I know it’s wrong. I know I shouldn’t even put it into writing. I definitely know I will be judged by many, appreciated by some and laughed with by most.
There is something adorably hilarious about a toddler saying curse words.
C’mon!!! You know exactly what I mean.
Let me set the scene…
Last night, Charli, my ridiculously cute toddler, walked into the kitchen. Her arms were wrapped around a bottle of Life Water and her sippy cup filled with milk. I hardly noticed as she passed behind me, walking on her tip-toes. As I was jabbering away at HOS and browning the ground turkey for dinner, I heard my daughter’s first (confirmed) curse words.
“SHIT! Oh, shit!”
She stomped her little foot and looked around with utter exasperation.
I probably looked like a moron. My mouth had fallen open, but I was smiling/choking back laughter.

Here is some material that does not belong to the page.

{"compound": "amorphous InGaZnO₄ (a-InGaZnO₄)", "system": "O atom (bonded to 1 In, 1 Ga and 1 Zn at 1.84 to 2.14 Å), defect-free quenched configuration #5", "method": "HSE06 on r2SCAN geometries", "remark": "such values missed their lab check; a learned potential made the glass", "¹⁷O NMR quadrupolar coupling parameter C_Q [MHz]": 3.93}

Without thinking, I asked what was wrong. She furrowed her brow and point at the counter top saying, “Rabble, rabble, rabble. Table.”
I asked her to put her drinks on the dinner table instead of the counter. She walked toward the table and accidentally dropped the sippy cup on the floor.
“Dammit!”
This time, my shoulders racked with laughter, but I hid my face. She placed the drinks on the table and tip-toed back to her toys like nothing had happened.
My sweet baby girl with a precious toddler voice that can’t form the sounds for l, r, or y is now competing for swearing sailor of the month.
Fast forward to today…
As funny as it was the first couple times, the cuteness quickly wears off.
Charlotte slipped climbing the ladder to her slide. I caught her bottom in my hands. I apparently didn’t move fast enough…
“SHIT!”
There it was again.
She couldn’t open the door.
“Shit.”
She dropped her baby doll.
“Shit.”
She tripped.
“SHIT.”
We tried ignoring the word in hopes it would go away because it didn’t invite a reaction.
That did not work.
I have moved into the stage of timeouts. How do you tell a two-year-old she is in trouble for saying “shit.”
And that “shit” is a bad word she shouldn’t say. If she says “shit” again, then she will get a timeout. Super scary punishment!
Oh, and you don’t.
For now, we are in a curse word Cold War. Any one who drops one of those bombs goes straight to time out.
Moms of the world, how can I win this war?